Re: FW: haproxy conditional healthchecks/failover

2012-05-29 Thread Willy Tarreau
On Tue, May 29, 2012 at 08:32:29PM +, Zulu Chas wrote:
> 
> am I wildly off course or is this config salvageable?
> 

To be honnest, your mail with overly long lines (half a kilobyte) is painful
to read, and once I made the effort of reading it, I didn't understand why
you're trying to cross-dress something which already exists and works.
 
The "disable-on-404" is made to permit enabling/disabling a server by a simple
"touch" or "rm". It appears that you want to exactly swap these two commands,
it really makes no sense to me to modify haproxy to support such a swap in a
script.

Another reason for disabling on 404 is that it will not accidently enable a
server which was started from an unmounted docroot file system. With your
method, it would still start it.

Also, the suggested way of dealing with very specific health checks is to
write a CGI or servlet to handle the various situations. Most people are
already doing this, and if you absolutely want to use "rm" to start the
server and "touch" to stop it, then 5 lines of shell in a CGI will do it.

Regards,
Willy




FW: haproxy conditional healthchecks/failover

2012-05-29 Thread Zulu Chas

am I wildly off course or is this config salvageable?






> > Hi!
> >
> > I'm trying to use HAproxy to support the concepts of "offline", "in
> > maintenance mode", and "not working" servers.
> 
> Any good reason to do that???
> (I'm a bit curious)

Sure.  I want to be able to mark a machine offline by creating a file (as 
opposed to marking it online by creating a file), which is why I can't use 
disable-on-404 below.  This covers situations where I need to take a machine 
out of public-facing operation for some reason, but perhaps I still want it to 
be able to render pages etc -- maybe I'm testing a code deployment once it's 
already deployed in order to verify the system is ready to be marked online.
I also want to be able to mark a machine down for maintenance by creating a 
file, "maintenance.html", which apache will nicely rewrite URLs to etc. during 
critical deployment phases or when performing other maintenance.  In this case, 
I don't want it to render pages (usually to replace otherwise nasty-looking 500 
error pages with a nice html facade).
For normal operations, I want the machine to be up.  But if it's not 
intentionally placed "offline" or "in maintenance" and the machines fail 
heartbeat checks, then the machine is "not working" and should not be served 
requests.
Does this make sense?
> 
> >  I have separate health checks
> > for each condition and I have been trying to use ACLs to be able to switch
> > between backends.  In addition to the fact that this doesn't seem to work,
> > I'm also not loving having to repeat the server lists (which are the same)
> > for each backend.
> 
> Nothing weird here, this is how HAProxy configuration works.
Cool, but variables would be nice to save time and avoid potential 
inconsistencies between sections.
> > -- I think it's more like "if any of
> > these succeed, mark this server online" -- and that's what's making this
> > scenario complex.
> 
> euh I might misunderstanding something.
> There is nothing more simple that "if the health check is successful,
> then the server is considered healthy"...

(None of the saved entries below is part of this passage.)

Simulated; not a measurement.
{"formula": "ScCoNiP2", "space_group": "I-4m2", "property": "orbital make-up of the electronic states", "method": {"name": "r²SCAN, with Löwdin's projections of the states", "program": "our DFT code", "known_error": "In our tests on 61 crystals, our DFT code and VASP agreed within 0.05 eV on a centre and 1 point on a share nine times in ten, but another choice of orbitals often changes a share by 10 to 60% of itself, and typically moves a centre by 0.1 eV, or by 0.3 for an early metal's d and 0.7 for a metal's p."}, "notes": ["Our DFT code projects the states on free atoms' orbitals, made orthogonal by Löwdin's method, and our own script averages over energy, so counts and shares are approximate.", "A shell's centre is the mean energy of the middle 80% of its filled states, over all its element's atoms, and its marks are the means around their 10% and 90% points. Its count includes its share of the bonds, so a formally empty shell has one too.", "Energies are from the Fermi level, and states are counted down to −12 eV, or −17 for Sc 3d and P 3p. A shell may have gaps between its marks, so its centre is a mean and needn't be a level. Weight in a distant band can pull a mark far out, and the centre too.", "Densities of states are of both spins, and are converged to about 5%, except beside narrow peaks and in dips. Those at the Fermi level are averaged over about 0.1 eV, so beside a steep edge they take in its tail.", "The rest of the states lies in shells that aren't named, such as most elements' outer s, or in no orbital, as between the atoms. Most metals' empty p shells aren't projected on, so their neighbours' counts and shares take in part of that weight.", "The d shell of Sc is wide enough to take in part of the neighbours' states, so its weight in the filled states and at the Fermi level can be too high.", "The remaining notes are on the crystal's structure and ground state.", "r²SCAN puts the magnetic metals Cr, Fe and Co too low in energy beside many of their compounds, so one that has been made can seem unstable, most of all where that element is among its competing phases.", "r²SCAN can give a metal moments that are too large, or that the real one lacks, and can choose the wrong order."], "structure": {"cell": {"a": 3.697, "c": 9.349}, "sites": [["Sc", "2a", 0, 0, 0], ["Co", "2c", 0, 0.5, 0.25], ["Ni", "2d", 0, 0.5, 0.75], ["P", "4e", 0, 0, 0.3819]], "relaxed_in": "r²SCAN", "starting_structure": "a calculated one from the Alexandria database"}, "values": {"filled_shells": {"Sc 3d": {"electrons_per_atom": 2.0, "centre_eV": -3.17, "lower_mark_eV": -8.9, "upper_mark_eV": -0.7}, "Co 3d": {"electrons_per_atom": 8.0, "centre_eV": -2.73, "lower_mark_eV": -5.3, "upper_mark_eV": -1.1}, "Ni 3d": {"electrons_per_atom": 8.9, "centre_eV": -3.22, "lower_mark_eV": -5.4, "upper_mark_eV": -1.6}, "P 3p": {"electrons_per_atom": 3.8, "centre_eV": -5.93, "lower_mark_eV": -8.8, "upper_mark_eV": -2.6}}, "states_at_the_fermi_level_per_eV_per_atom": 0.43, "mean_states_per_eV_per_atom_in_ranges_from_the_fermi_level": {"−1.5 to 0 eV": 0.46, "−0.3 to 0 eV": 0.22, "0 to 0.3 eV": 0.63, "0 to 1.5 eV": 0.5}, "shares_at_the_fermi_level_percent": {"Co 3d": 44, "Ni 3d": 24, "Sc 3d": 15, "P 3p": 10, "the rest": 6}, "states_at_the_fermi_level_per_eV_per_atom_of_its_element": {"Sc 3d": 0.33, "Co 3d": 0.94, "Ni 3d": 0.52, "P 3p": 0.11}}, "ground_state": {"method": "r²SCAN", "program": "our DFT code", "energy_above_hull_meV_per_atom": 35, "magnetic_order": "antiferromagnetic"}, "notes_on_the_results": {"notes": ["Within 1.5 eV of the Fermi level the density of states, per eV and atom and averaged over about 0.1 eV, is highest (0.92) at −1.40 eV. Within 1.5 eV of the Fermi level it is lowest (0.17) at −0.15 eV."]}, "run_times": {"this_property": ["Our DFT code, r²SCAN single point with density of states (10 atoms, 400 k-points, 2,268-point k-mesh for the density of states, spin-polarised): 70 s on 16 vCPUs (AMD EPYC)."]}}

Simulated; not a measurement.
{"formula": "Ca2In9Ga", "space_group": "P4/mmm", "property": "surface energy and work function", "of": {"face": "(1 0 1)", "terminations": ["Ga (out of InGa), with half a plane of In at 0.70 Å and CaIn at 1.48 Å beneath it as cut", "half a plane of In, with In (out of InGa) at 0.72 Å and 2 In at 1.42 Å beneath it as cut"]}, "method": {"name": "r²SCAN on a slab", "program": "dft", "known_error": "In our r²SCAN tests, work functions were 0.2 eV too low on average and up to 0.7 (37 faces of 16 crystals), and five elements' mean surface energies within 21% of measurement; compounds' are untested."}, "notes": ["The surface stress is rough: in our test on one face of a metal, it went from 0.8 to 1.9 N/m with the mesh and the thickness.", "The cut isn't flat, but goes round some atoms.", "The slab's two sides differ, so its energy and stress are their means, and any pair of numbers is in the order of the terminations.", "The slab is bare and stoichiometric. A learned potential (PET-OMat) chose its cut and starting positions, from which r²SCAN relaxed it, with its middle held. A reconstruction may have been missed, and no other thickness was tried."], "caution": "Some of these results are doubtful; see the notes after them.", "structure": {"cell": {"a": 4.655, "c": 14.036}, "sites": [["Ca", "2g", 0, 0, 0.3294], ["In", "1c", 0.5, 0.5, 0], ["In", "2e", 0, 0.5, 0.5], ["In", "2h", 0.5, 0.5, 0.3379], ["In", "4i", 0, 0.5, 0.1579], ["Ga", "1a", 0, 0, 0]], "relaxed_in": "r²SCAN", "starting_structure": "a calculated one from the Alexandria database", "slab": {"atoms": 36, "thickness_A": 13.3, "surface_cell": {"a": 4.66, "b": 14.79, "gamma": 90.0}}}, "values": {"mean_surface_energy_J_per_m2": 0.53, "work_function_eV": [3.74, 4.05], "mean_tensile_surface_stress_averaged_over_directions_N_per_m": 0.9, "outer_atoms_move_out_from_slab_middle_A": [{"Ga": -0.44}, {"In": -0.09}]}, "ground_state": {"method": "r²SCAN", "program": "dft", "energy_above_hull_meV_per_atom": 59, "magnetic_order": "none"}, "notes_on_the_results": {"notes": ["The cut breaks 20.3 In–In (3.21 to 3.43 Å), 11.6 Ca–In (3.29 to 3.35 Å) and 8.7 In–Ga (3.21 to 3.29 Å) bonds per nm², for the two new faces together.", "Another cut of this face, which the learned potential puts about as low or lower, wasn't calculated to the end or failed a check."]}, "run_times": {"this_property": ["The learned potential PET-OMat, first guess at the structure, which DFT may not use (12 atoms): 9 s on 4 vCPUs (AMD EPYC).", "The learned potential PET-OMat, screening and relaxations of candidate slabs, 4 runs (at most 112 atoms): from 32 s (1 face) to 3.6 min (13 faces) on 16 vCPUs, summing to 6.0 min.", "r²SCAN relaxation in a fixed cell, 8 runs (cell with vacuum): from 14 s (12 atoms, 64 k-points, 3 steps) to 10 min (72 atoms, 12 k-points, 19 steps) on 16 vCPUs, summing to 18 min.", "r²SCAN single point, 2 runs (12 atoms, 144 k-points, cell with vacuum): 86 to 96 s each on 4 vCPUs (Intel Xeon).", "r²SCAN single point, 11 runs: from 13 s (12 atoms, 672 k-points) to 4.2 min (72 atoms, 24 k-points, cell with vacuum) on 16 vCPUs, summing to 16 min.", "Together these used 11 vCPU-hours.", "These runs were for 8 cuts of its faces together."]}}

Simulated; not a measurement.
{"formula": "RuGa2", "space_group": "Fddd", "property": "relaxed structure and ground state", "method": {"name": "r²SCANh", "program": "dft", "in_general": "The crystal is relaxed with density functional theory in a plane-wave PAW code, using r²SCANh, a hybrid of r²SCAN with a tenth of exact exchange, with spin. DFT starts from a learned potential's guess (PET-MAD or PET-OMat) where that lies near the starting structure, and from the starting structure too where the guess goes far. A few collinear magnetic orders are tried wherever a moment survives, and the relaxation keeps the starting symmetry unless such an order lowers it. All this is at 0 K, for perfectly ordered crystals, without zero-point energy, spin–orbit coupling, a Hubbard U or long-range dispersion forces. Here r²SCAN relaxes each crystal first and searches its magnetic orders. r²SCANh then relaxes it again on a coarser k-mesh, and its energy is corrected to the usual mesh by the change that r²SCAN shows between the two. That leaves an error of about 2 meV per atom in an insulator, and up to 20 in a metal. Where both functionals give a crystal no moments and a gap of over 0.15 eV, and r²SCAN shows that the coarser mesh displaces its structure, that is corrected in the same way."}, "structure": {"origin_choice": 2, "cell": {"a": 4.709, "b": 8.156, "c": 8.663}, "sites": [["Ru", "8a", 0.125, 0.125, 0.125], ["Ga", "16f", 0.125, 0.4553, 0.125]], "relaxed_in": "r²SCANh", "starting_structure": "a calculated one from the Materials Project", "before_relaxation": {"space_group": "Fddd", "origin_choice": 2, "cell": {"a": 4.727, "b": 8.189, "c": 8.69}, "sites": [["Ru", "8a", 0.125, 0.125, 0.125], ["Ga", "16f", 0.125, 0.4559, 0.125]]}}, "values": {"volume_Å3_per_atom": 13.86, "density_g_per_cm3": 9.6, "formation_energy_eV_per_atom": -0.516, "band_gap_eV": 0.67, "least_direct_gap_eV": 1.59, "magnetic_order": "none"}, "notes_on_the_results": {"notes": ["Relaxed RuGa₂: space group Fddd, 6 atoms in the primitive cell, 13.86 Å³ per atom, 9.60 g/cm³", "Neighbours: Ru has 10 Ga (4 at 2.55, 2 at 2.69 and 4 at 2.73 Å) and 4 Ru at 3.20 Å. Ga has 5 Ru (2 at 2.55, 1 at 2.69 and 2 at 2.73 Å) and 5 Ga (2 at 2.57, 2 at 2.69 and 1 at 2.77 Å).", "Formation energy: −0.516 eV per atom, from hcp Ru (space group P6_3/mmc) and α-Ga (space group Cmce).", "Magnetism: no moments. No lower state with moments came from a search in r²SCAN, or from a start with high spins in r²SCANh.", "r²SCAN had relaxed the crystal to 14.00 Å³ per atom.", "Band gap (r²SCANh): 0.67 eV, indirect, from Γ to a point near k = (0.67, 0, 0). The least direct gap is 1.59 eV, at a point near k = (0, 0, 0.56). On this structure r²SCAN's gap is 0.26 eV, and its least direct gap is 1.15 eV. Here k is in the reciprocal axes of the conventional cell."]}, "run_times": {"this_calculation": ["r²SCAN single point, 6 runs (6 atoms): from 5 s (162 k-points, light settings) to 22 s (8×8×8 k-mesh) on 4 vCPUs, summing to 62 s.", "r²SCAN relaxation (6 atoms, 6×6×6 k-mesh, 6 steps): 10 s on 4 vCPUs (AMD EPYC).", "r²SCANh single point, 3 runs (6 atoms): from 7 s (5×5×5 k-mesh) to 27 s (5×5×5 k-mesh, spin-polarised) on 16 vCPUs, summing to 42 s.", "r²SCANh single point (6 atoms, 5×5×5 k-mesh, spin-polarised): 68 s on 16 vCPUs (AMD EPYC).", "r²SCANh relaxation (6 atoms, 5×5×5 k-mesh, 5 steps): 44 s on 16 vCPUs (AMD EPYC).", "r²SCAN single point with band energies, 3 runs (6 atoms, 256 k-points): from 8 s (bands at 15 k-points) to 11 s (bands at 259 k-points) on 4 vCPUs (AMD EPYC), summing to 28 s.", "r²SCANh single point with band energies (6 atoms, 6×6×6 k-mesh, bands at 5 k-points): 26 s on 16 vCPUs (Intel Xeon).", "Together these used 55 vCPU-minutes."]}}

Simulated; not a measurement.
{"formula": "Sr3Ga2Ge2", "space_group": "C2/m", "property": "plasma frequency and Fermi velocity", "method": {"name": "r²SCAN", "program": "The DFT code and BoltzTraP2 26.3.1", "known_error": "In our tests on 28 metals, its plasma frequencies missed the measured ones by 13% in the median and were mostly too high, most of all in the magnets Fe and FeSn, at 1.7 and 2.6 times the measured."}, "notes": ["BoltzTraP2 interpolated the bands from 314 irreducible k-points. The sums over the Fermi surface are at 300 K, without spin–orbit coupling. The plasma frequency is Drude's, unscreened. All electrons are taken to have one mean free path λ, which isn't calculated. Correlations that make electrons heavier are left out."], "caution": "The crystal's structure or ground state is in some doubt; see the notes after the results.", "structure": {"cell": {"a": 11.64, "b": 4.543, "c": 8.184, "beta": 116.08}, "sites": [["Sr", "2a", 0, 0, 0], ["Sr", "4i", 0.1799, 0, 0.6307], ["Ga", "4i", 0.3079, 0, 0.0661], ["Ge", "4i", 0.4801, 0, 0.6551]], "relaxed_in": "r²SCAN", "starting_structure": "a calculated one from the Alexandria database"}, "values": {"plasma_frequency_eV": 2.79, "rms_fermi_velocity_1e5_m_per_s": 4.76, "resistivity_times_mean_free_path_1e-16_ohm_m2": 31.2, "lowest_plasma_frequency_eV": 1.88, "highest_plasma_frequency_eV": 3.53, "resistivity_times_mean_free_path_along_best_axis_1e-16_ohm_m2": 20.9, "resistivity_times_mean_free_path_along_worst_axis_1e-16_ohm_m2": 60.5}, "ground_state": {"method": "r²SCAN", "program": "dft", "energy_above_hull_meV_per_atom": 75, "magnetic_order": "none"}, "notes_on_the_results": {"notes": ["The plasma frequency is 3.53 eV along b, 2.72 at 5° from the normal to the ab plane and 1.88 at 5° from a, with a root mean square of 2.79. On their own k-mesh, these sums have 0.37 states per eV and atom at the Fermi level.", "The resistivity times λ is 20.9 × 10⁻¹⁶ Ω m² along b, 31.6 at 9° from the normal to the ab plane and 60.5 at 9° from a, with a harmonic mean of 31.2.", "The remaining notes are on the crystal's structure and ground state.", "The crystal lies 75 meV per atom above another structure of this formula, one built by analogy with a form of Sr₃Al₂Ge₂, in space group Immm."]}, "run_times": {"this_property": ["r²SCAN single point with band energies, 3 runs (7 atoms, 240 k-points): from 7 s (bands at 113 k-points) to 14 s (bands at 320 k-points) on 16 vCPUs (AMD EPYC), summing to 33 s.", "BoltzTraP2, band interpolation and Boltzmann transport, 2 runs (7 atoms, 4 bands): 3 s (113 irreducible k-points) and 3 s (314 irreducible k-points) on 4 vCPUs (AMD EPYC).", "Together these used 9.2 vCPU-minutes."]}}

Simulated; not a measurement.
{"formula": "CsRbCaH4", "space_group": "I4mm", "property": "band gap", "method": {"name": "HSE06, without phonons or spin–orbit coupling, but for the values that name the coupling", "program": "dft", "known_error": "In our tests on crystals other than halides to which it gave 4 to 6 eV, HSE06 missed 14 measured band gaps by 0.4 eV on average, nearly always too narrow, and 28 edges of absorption by as much, either way."}, "notes": ["Coordinates of k are in the reciprocal axes of the conventional cell."], "values": {"band_gap_eV": 4.19, "gap_type": "direct", "valence_top_at": "zone-boundary point k = (0.5, 0, 0.5)", "conduction_bottom_at": "zone-boundary point k = (0.5, 0, 0.5)", "least_direct_gap_eV": 4.19, "band_gap_with_spin_orbit_eV": 4.18}, "structure": {"cell": {"a": 4.537, "c": 15.194}, "sites": [["Cs", "2a", 0, 0, 0], ["Rb", "2a", 0, 0, 0.2942], ["Ca", "2a", 0, 0, 0.6501], ["H", "2a", 0, 0, 0.4972], ["H", "2a", 0, 0, 0.8004], ["H", "4b", 0, 0.5, 0.1529]], "relaxed_in": "r²SCAN", "starting_structure": "a calculated one from the Alexandria database"}, "ground_state": {"method": "r²SCAN", "program": "dft", "energy_above_hull_meV_per_atom": 6, "band_gap_eV": 3.56, "magnetic_order": "none"}, "notes_on_the_results": {"notes": ["The gap with spin–orbit coupling is HSE06's, less the 0.01 eV that the coupling takes from the gap in r²SCAN on this structure."]}, "run_times": {"this_property": ["HSE06 single point with band energies (7 atoms, 32 k-points, bands at 3 k-points): 9 s on 16 vCPUs (Intel Xeon).", "r²SCAN+SOC single point with band energies (7 atoms, 75 k-points, with a search for the band edges over many further k-points): 21 s on 16 vCPUs (Intel Xeon).", "Together these used 8.0 vCPU-minutes.", "Of these, the runs added for a study of the band edges with spin–orbit coupling (methods run: r²SCAN+SOC) used 5.6 vCPU-minutes.", "A calculation may also rest on runs that weren't added for it."]}}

Since it's not strictly binary, as described above, it's a bit more complex.

> > frontend staging 0.0.0.0:8080
> >   # if the number of servers *not marked offline* is *less than the total
> > number of app servers* (in this case, 2), then it is considered degraded
> >   acl degraded nbsrv(only_online) lt 2
> >
> 
> This will match 0 and 1
> 
> >   # if the number of servers *not marked offline* is *less than one*, the
> > site is considered down
> >   acl down nbsrv(only_online) lt 1
> >
> 
> This will match 0, so you're both down and degraded ACL covers the
> same value (0).
> Which may lead to an issue later
> 
> >   # if the number of servers without the maintenance page is *less than the
> > total number of app servers* (in this case, 2), then it is
> > considered maintenance mode
> >   acl mx_mode nbsrv(maintenance) lt 2
> >
> >   # if the number of servers without the maintenance page is less than 1,
> > we're down because everything is in maintenance mode
> >   acl down_mx nbsrv(maintenance) lt 1
> >
> 
> Same remark as above.
> 
> 
> >   # if not running at full potential, use the backend that identified the
> > degraded state
> >   use_backend only_online if degraded
> >   use_backend maintenance if mx_mode
> >
> >   # if we are down for any reason, use the backend that identified that fact
> >   use_backend backup_only if down
> >   use_backend backup_only if down_mx
> >
> 
> Here is the problem (see above).
> The 2 use_backend above will NEVER match, because the degraded ad
> mx_mode ACL overlaps their values!

Why would they never match?  Aren't you saying they *both* should match and 
wouldn't it then take action on the final match and switch the backend to 
maintenance mode?  That's what I want.  Maintenance mode overrides offline mode 
as a failsafe (since it's more restrictive) to prevent page rendering.
> Do you know the "disable-on-404" option?
> it may help you make your configuration in the right way (not
> considering a 404 as a healthy response).
> 

Yes, but what I actually would need is enable-on-404 :)
Thanks for your feedback!  I'm definitely open to other options, but I'm hoping 
to not have to lose the flexibility described above!
-chaz